PROBLEM DESCRIPTION
The required output is the exact run of lines below that opens at the line with "Pu) 3.90 μB" and closes at the line with "coupling, U) 1.84 μB".

STUDY MATERIAL
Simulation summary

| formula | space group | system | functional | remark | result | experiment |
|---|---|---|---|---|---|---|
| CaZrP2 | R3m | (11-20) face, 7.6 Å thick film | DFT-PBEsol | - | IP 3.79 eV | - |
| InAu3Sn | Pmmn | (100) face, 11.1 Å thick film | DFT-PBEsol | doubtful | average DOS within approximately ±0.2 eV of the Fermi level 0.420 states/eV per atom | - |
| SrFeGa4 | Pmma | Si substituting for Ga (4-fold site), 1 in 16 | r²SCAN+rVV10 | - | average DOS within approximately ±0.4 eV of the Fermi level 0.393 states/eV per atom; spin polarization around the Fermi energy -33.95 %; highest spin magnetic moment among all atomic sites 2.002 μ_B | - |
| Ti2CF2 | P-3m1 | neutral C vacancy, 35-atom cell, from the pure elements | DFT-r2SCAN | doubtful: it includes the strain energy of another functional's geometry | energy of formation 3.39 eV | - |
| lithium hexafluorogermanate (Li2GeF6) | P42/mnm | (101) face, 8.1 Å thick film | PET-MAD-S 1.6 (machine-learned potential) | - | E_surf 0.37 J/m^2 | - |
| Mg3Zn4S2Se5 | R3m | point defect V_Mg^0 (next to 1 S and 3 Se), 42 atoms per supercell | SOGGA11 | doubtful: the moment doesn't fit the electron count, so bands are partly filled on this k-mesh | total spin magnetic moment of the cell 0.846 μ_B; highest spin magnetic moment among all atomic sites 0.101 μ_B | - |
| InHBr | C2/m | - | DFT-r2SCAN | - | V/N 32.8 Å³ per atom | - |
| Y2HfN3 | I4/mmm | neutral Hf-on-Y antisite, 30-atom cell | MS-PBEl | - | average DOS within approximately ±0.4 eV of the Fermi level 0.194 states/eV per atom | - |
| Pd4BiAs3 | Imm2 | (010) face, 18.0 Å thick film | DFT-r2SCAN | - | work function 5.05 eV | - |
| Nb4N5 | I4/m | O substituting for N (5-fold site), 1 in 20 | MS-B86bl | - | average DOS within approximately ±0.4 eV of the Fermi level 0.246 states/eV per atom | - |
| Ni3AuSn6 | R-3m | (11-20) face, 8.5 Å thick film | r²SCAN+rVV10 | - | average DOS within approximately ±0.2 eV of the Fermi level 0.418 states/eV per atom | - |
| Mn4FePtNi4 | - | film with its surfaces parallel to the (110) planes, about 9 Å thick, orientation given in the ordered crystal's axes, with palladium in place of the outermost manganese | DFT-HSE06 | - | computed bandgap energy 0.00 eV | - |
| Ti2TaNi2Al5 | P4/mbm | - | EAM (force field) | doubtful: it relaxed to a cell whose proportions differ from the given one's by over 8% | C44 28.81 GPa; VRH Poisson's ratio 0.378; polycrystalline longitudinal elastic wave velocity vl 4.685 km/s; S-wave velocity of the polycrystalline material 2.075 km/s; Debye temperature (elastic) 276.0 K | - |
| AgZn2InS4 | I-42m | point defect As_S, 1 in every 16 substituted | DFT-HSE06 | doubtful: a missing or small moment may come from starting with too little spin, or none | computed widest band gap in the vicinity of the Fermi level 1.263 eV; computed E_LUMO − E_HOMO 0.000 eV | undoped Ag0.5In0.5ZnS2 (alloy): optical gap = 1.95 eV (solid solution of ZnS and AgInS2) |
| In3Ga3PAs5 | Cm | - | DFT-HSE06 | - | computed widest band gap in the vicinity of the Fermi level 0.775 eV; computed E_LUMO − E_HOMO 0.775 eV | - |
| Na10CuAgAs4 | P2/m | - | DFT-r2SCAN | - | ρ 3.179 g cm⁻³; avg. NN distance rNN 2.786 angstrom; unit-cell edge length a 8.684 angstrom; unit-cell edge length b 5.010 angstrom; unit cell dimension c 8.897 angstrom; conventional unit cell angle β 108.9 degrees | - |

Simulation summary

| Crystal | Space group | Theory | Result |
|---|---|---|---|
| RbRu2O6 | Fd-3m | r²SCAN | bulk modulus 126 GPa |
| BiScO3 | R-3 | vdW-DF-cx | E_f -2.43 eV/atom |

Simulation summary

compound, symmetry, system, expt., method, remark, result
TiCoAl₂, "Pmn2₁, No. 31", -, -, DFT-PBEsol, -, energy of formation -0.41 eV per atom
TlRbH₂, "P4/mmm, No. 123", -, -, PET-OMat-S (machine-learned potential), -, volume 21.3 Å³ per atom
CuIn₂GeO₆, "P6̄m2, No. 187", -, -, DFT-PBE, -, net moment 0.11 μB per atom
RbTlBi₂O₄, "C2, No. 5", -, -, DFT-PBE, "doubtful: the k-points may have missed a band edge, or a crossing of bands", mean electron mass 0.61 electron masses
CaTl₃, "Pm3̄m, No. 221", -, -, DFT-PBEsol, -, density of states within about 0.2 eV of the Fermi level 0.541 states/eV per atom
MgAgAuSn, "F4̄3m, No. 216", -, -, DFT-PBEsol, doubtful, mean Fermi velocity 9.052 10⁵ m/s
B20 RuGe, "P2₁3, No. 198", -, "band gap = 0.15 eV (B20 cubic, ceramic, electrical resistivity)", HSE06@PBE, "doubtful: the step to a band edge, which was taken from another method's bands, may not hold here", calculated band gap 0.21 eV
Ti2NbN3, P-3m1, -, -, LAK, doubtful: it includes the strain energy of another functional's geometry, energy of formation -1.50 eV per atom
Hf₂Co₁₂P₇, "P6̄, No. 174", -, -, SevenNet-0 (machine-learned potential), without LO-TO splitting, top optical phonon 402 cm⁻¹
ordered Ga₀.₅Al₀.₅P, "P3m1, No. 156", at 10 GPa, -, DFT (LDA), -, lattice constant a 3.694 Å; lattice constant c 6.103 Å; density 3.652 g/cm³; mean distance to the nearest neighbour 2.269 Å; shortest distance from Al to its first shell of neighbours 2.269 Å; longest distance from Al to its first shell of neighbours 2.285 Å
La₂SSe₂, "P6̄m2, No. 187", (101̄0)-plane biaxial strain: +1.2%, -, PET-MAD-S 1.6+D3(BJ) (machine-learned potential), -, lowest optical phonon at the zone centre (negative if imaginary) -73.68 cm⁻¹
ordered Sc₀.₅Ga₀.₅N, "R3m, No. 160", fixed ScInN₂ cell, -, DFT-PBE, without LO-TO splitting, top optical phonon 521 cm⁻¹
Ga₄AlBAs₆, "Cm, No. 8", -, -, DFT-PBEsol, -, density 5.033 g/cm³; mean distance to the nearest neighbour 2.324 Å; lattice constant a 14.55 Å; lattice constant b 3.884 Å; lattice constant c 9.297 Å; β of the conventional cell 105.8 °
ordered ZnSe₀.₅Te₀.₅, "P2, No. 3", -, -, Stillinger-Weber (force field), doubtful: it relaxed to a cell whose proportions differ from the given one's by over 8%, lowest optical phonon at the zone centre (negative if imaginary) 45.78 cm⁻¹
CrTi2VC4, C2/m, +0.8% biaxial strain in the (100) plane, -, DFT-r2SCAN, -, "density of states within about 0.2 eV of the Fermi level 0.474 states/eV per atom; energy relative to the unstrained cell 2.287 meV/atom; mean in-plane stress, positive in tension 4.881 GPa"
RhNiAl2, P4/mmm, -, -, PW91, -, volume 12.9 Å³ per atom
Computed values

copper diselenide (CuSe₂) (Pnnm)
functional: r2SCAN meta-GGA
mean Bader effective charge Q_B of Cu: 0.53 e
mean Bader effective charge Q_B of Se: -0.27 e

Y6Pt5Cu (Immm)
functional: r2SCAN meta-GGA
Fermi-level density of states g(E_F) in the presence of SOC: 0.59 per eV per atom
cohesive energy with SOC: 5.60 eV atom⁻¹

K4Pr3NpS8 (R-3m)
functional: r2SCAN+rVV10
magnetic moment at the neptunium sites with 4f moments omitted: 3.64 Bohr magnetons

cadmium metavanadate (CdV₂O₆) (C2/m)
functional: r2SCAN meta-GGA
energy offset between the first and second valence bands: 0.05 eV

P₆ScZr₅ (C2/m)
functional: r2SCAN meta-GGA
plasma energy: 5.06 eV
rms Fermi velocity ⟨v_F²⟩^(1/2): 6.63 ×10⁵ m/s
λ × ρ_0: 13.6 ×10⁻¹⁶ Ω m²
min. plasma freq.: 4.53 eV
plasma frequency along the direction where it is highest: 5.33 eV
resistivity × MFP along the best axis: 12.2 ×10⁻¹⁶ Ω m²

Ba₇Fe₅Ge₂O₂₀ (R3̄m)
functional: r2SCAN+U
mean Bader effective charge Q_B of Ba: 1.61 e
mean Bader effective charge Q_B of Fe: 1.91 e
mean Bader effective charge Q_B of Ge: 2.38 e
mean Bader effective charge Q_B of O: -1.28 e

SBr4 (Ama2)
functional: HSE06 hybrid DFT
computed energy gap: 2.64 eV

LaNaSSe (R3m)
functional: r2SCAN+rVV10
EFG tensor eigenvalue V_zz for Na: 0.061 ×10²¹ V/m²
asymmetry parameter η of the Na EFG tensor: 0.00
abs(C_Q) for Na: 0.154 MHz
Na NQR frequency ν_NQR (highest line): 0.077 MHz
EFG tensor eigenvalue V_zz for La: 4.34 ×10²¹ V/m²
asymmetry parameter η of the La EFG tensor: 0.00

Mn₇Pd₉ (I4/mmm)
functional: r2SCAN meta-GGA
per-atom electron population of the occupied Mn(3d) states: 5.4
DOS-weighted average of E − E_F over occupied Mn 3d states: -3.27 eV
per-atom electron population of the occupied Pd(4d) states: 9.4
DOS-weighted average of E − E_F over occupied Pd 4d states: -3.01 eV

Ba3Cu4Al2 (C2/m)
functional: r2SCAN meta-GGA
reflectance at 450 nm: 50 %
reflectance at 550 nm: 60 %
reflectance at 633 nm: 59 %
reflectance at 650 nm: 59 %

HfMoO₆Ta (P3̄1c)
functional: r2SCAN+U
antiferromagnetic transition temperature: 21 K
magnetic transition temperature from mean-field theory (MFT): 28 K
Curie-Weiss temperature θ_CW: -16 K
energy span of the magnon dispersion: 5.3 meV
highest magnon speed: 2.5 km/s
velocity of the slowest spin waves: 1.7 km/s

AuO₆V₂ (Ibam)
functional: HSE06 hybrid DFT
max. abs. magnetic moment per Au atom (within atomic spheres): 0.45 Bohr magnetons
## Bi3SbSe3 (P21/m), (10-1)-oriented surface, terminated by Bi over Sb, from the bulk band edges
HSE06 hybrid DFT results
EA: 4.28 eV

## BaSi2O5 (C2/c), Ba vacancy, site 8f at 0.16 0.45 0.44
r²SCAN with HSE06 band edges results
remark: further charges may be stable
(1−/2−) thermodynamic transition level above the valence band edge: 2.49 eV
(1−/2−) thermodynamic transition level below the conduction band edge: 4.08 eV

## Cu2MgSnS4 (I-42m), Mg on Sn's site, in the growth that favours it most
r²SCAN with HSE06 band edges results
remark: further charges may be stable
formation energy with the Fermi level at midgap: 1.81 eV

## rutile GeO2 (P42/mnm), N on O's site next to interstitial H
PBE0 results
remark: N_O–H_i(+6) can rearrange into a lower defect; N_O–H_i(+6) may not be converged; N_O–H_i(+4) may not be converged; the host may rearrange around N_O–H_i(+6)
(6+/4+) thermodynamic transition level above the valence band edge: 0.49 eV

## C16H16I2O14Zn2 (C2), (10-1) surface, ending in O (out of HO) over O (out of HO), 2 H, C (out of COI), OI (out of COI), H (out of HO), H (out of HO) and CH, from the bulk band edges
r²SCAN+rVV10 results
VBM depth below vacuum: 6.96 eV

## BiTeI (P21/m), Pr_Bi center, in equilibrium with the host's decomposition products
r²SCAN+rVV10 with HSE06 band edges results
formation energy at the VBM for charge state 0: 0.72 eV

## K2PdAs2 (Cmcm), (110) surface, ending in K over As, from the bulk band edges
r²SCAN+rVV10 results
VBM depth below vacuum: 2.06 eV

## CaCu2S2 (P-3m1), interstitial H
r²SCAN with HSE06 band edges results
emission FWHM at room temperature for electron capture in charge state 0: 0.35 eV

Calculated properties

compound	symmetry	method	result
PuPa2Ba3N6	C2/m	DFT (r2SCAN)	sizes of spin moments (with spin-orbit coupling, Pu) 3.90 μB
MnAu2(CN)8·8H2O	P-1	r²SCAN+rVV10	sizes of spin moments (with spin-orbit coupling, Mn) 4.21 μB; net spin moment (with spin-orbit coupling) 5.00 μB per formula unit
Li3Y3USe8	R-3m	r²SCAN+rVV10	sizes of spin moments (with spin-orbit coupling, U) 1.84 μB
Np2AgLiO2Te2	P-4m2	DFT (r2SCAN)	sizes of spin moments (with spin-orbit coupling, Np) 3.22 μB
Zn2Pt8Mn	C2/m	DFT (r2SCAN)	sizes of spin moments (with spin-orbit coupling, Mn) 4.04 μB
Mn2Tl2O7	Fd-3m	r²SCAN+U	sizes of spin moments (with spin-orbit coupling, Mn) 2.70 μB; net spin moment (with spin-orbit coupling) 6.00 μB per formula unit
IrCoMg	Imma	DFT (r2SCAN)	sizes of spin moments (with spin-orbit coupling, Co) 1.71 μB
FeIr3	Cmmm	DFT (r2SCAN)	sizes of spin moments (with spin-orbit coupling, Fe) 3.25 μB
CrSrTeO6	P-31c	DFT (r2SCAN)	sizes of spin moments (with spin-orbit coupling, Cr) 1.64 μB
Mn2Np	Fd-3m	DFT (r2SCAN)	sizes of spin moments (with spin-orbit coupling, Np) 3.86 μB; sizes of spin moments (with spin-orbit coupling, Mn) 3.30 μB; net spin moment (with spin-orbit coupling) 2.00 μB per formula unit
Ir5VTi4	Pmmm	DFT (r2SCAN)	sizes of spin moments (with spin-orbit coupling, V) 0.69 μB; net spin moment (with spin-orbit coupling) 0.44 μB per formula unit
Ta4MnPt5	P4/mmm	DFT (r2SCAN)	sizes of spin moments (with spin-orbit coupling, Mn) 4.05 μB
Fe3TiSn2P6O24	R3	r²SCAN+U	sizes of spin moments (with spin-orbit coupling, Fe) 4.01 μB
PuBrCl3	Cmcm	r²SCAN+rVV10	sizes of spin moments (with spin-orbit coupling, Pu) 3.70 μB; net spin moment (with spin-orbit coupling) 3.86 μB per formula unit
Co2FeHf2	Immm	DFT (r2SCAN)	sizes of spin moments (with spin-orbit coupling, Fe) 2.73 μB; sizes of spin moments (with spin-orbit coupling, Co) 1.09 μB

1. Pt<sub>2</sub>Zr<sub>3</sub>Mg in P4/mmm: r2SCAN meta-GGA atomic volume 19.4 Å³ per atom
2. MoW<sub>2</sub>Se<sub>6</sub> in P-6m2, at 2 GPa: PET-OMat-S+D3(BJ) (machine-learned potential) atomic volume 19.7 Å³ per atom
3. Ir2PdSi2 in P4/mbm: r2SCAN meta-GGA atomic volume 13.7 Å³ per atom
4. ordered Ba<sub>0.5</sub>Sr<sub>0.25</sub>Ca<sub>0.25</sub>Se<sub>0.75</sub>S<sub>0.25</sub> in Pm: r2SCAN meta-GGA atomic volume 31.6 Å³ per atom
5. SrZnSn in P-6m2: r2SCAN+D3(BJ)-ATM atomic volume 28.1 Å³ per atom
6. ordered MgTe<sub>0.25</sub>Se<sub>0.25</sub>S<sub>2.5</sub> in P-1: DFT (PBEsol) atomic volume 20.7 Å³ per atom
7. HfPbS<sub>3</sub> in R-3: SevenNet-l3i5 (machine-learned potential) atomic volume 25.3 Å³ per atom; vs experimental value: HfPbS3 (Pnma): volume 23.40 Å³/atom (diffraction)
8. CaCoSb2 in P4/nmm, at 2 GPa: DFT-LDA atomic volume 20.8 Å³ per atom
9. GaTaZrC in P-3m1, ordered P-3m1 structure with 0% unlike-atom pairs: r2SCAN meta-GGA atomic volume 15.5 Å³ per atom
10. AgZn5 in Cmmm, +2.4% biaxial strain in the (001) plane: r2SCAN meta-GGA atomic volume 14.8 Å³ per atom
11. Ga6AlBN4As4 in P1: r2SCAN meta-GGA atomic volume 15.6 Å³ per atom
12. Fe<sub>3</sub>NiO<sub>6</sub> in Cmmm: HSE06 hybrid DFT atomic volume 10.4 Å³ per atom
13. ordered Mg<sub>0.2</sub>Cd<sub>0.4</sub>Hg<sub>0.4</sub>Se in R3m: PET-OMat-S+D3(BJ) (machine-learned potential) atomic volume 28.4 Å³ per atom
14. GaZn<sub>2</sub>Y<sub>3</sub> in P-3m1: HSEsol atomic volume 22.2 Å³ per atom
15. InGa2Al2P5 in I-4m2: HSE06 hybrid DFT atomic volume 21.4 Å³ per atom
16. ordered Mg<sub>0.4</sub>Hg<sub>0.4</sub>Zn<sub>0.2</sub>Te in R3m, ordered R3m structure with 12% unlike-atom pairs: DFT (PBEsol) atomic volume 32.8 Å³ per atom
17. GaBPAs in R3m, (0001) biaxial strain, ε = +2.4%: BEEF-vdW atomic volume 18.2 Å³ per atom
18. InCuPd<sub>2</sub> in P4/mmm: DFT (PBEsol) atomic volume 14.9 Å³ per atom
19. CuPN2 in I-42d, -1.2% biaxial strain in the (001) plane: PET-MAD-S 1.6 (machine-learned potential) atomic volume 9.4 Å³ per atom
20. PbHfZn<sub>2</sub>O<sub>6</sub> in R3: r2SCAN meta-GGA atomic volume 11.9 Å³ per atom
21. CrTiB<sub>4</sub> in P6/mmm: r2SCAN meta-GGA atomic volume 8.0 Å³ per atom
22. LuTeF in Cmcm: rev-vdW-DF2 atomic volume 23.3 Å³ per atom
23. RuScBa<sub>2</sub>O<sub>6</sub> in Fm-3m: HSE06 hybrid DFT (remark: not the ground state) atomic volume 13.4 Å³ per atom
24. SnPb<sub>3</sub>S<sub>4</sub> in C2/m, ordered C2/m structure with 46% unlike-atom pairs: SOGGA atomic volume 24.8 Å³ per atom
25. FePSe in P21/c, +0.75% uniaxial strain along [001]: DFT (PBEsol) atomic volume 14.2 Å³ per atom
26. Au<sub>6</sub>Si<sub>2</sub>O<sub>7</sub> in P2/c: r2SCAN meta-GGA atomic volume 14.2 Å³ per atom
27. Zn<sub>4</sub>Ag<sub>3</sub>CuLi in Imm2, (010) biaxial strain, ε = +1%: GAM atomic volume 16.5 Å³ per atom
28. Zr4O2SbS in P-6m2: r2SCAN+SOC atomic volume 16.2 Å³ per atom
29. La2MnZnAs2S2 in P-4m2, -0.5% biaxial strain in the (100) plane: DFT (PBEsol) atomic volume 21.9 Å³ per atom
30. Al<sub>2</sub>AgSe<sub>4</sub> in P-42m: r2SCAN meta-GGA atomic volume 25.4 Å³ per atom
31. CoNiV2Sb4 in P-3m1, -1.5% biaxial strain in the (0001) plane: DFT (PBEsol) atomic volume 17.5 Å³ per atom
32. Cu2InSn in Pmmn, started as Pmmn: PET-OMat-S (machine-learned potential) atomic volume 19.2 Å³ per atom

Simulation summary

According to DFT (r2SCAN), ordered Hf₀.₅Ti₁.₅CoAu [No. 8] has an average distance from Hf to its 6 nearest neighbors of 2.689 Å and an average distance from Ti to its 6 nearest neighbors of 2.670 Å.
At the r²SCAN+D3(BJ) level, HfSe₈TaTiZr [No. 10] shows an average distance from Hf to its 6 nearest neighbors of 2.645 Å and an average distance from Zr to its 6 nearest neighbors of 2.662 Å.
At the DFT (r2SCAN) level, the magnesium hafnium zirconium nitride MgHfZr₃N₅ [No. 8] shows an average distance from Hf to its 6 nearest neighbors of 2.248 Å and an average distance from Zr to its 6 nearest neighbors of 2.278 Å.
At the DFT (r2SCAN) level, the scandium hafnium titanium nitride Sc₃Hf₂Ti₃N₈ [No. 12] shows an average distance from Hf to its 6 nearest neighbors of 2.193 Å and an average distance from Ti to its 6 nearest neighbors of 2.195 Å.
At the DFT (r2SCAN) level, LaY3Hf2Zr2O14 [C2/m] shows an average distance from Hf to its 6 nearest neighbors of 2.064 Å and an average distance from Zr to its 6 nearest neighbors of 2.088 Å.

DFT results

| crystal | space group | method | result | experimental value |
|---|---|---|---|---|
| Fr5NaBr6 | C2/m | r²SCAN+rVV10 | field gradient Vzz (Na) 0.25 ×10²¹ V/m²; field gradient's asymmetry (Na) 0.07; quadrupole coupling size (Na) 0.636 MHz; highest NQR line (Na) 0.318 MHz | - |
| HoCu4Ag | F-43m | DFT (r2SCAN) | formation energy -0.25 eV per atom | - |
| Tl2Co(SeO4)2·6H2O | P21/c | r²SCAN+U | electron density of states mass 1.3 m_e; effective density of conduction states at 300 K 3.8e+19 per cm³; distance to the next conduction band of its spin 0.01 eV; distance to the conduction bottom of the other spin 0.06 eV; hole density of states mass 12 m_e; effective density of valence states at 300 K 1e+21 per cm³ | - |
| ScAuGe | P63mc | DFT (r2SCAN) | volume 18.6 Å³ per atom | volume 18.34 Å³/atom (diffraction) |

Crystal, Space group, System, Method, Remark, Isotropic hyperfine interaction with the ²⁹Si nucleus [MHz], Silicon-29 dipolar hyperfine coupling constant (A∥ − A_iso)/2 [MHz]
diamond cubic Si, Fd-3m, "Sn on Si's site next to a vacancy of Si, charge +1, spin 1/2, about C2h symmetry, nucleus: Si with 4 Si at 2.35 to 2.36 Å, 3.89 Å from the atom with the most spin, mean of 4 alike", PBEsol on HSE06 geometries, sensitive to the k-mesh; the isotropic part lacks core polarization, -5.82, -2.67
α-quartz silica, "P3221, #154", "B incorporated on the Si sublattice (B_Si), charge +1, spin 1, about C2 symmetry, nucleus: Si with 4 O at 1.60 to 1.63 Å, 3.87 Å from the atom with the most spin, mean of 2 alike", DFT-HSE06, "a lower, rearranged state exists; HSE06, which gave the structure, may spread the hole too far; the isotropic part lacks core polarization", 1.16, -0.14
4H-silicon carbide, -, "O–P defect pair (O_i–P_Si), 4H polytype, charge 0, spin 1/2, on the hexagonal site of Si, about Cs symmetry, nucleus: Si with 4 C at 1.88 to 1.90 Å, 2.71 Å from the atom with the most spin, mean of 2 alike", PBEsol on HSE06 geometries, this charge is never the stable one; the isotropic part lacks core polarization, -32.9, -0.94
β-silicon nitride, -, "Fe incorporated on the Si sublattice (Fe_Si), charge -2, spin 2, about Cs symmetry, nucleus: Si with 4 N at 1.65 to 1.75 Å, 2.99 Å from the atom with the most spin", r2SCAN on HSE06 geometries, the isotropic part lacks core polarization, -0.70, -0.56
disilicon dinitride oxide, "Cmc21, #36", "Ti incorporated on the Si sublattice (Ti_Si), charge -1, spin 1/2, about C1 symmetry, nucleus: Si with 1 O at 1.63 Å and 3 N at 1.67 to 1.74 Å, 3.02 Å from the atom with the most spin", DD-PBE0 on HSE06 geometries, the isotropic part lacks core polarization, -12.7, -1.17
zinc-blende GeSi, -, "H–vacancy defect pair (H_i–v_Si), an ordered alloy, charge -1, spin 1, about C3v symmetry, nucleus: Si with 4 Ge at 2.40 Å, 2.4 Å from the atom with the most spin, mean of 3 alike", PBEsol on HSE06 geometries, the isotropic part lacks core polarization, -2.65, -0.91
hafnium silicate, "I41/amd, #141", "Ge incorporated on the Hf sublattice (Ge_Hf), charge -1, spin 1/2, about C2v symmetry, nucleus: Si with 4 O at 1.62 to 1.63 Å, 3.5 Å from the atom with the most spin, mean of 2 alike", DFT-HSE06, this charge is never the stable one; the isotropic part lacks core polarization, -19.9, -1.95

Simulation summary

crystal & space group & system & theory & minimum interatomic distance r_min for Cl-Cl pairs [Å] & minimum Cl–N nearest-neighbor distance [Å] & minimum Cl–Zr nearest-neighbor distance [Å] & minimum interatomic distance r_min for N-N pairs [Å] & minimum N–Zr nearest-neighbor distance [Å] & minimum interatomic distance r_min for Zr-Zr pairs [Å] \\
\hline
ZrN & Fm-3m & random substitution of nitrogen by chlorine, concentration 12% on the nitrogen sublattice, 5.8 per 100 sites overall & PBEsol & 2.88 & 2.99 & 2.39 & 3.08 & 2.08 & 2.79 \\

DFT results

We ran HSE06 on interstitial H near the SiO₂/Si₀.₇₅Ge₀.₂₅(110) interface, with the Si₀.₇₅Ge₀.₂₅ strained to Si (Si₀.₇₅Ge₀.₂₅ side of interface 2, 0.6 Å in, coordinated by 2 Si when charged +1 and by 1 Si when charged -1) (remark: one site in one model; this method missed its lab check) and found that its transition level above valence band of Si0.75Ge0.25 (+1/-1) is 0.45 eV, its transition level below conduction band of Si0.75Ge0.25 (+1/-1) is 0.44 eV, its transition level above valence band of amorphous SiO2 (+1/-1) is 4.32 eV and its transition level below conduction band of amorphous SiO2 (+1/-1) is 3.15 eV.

EXERCISE OUTPUT
PuPa2Ba3N6	C2/m	DFT (r2SCAN)	sizes of spin moments (with spin-orbit coupling, Pu) 3.90 μB
MnAu2(CN)8·8H2O	P-1	r²SCAN+rVV10	sizes of spin moments (with spin-orbit coupling, Mn) 4.21 μB; net spin moment (with spin-orbit coupling) 5.00 μB per formula unit
Li3Y3USe8	R-3m	r²SCAN+rVV10	sizes of spin moments (with spin-orbit coupling, U) 1.84 μB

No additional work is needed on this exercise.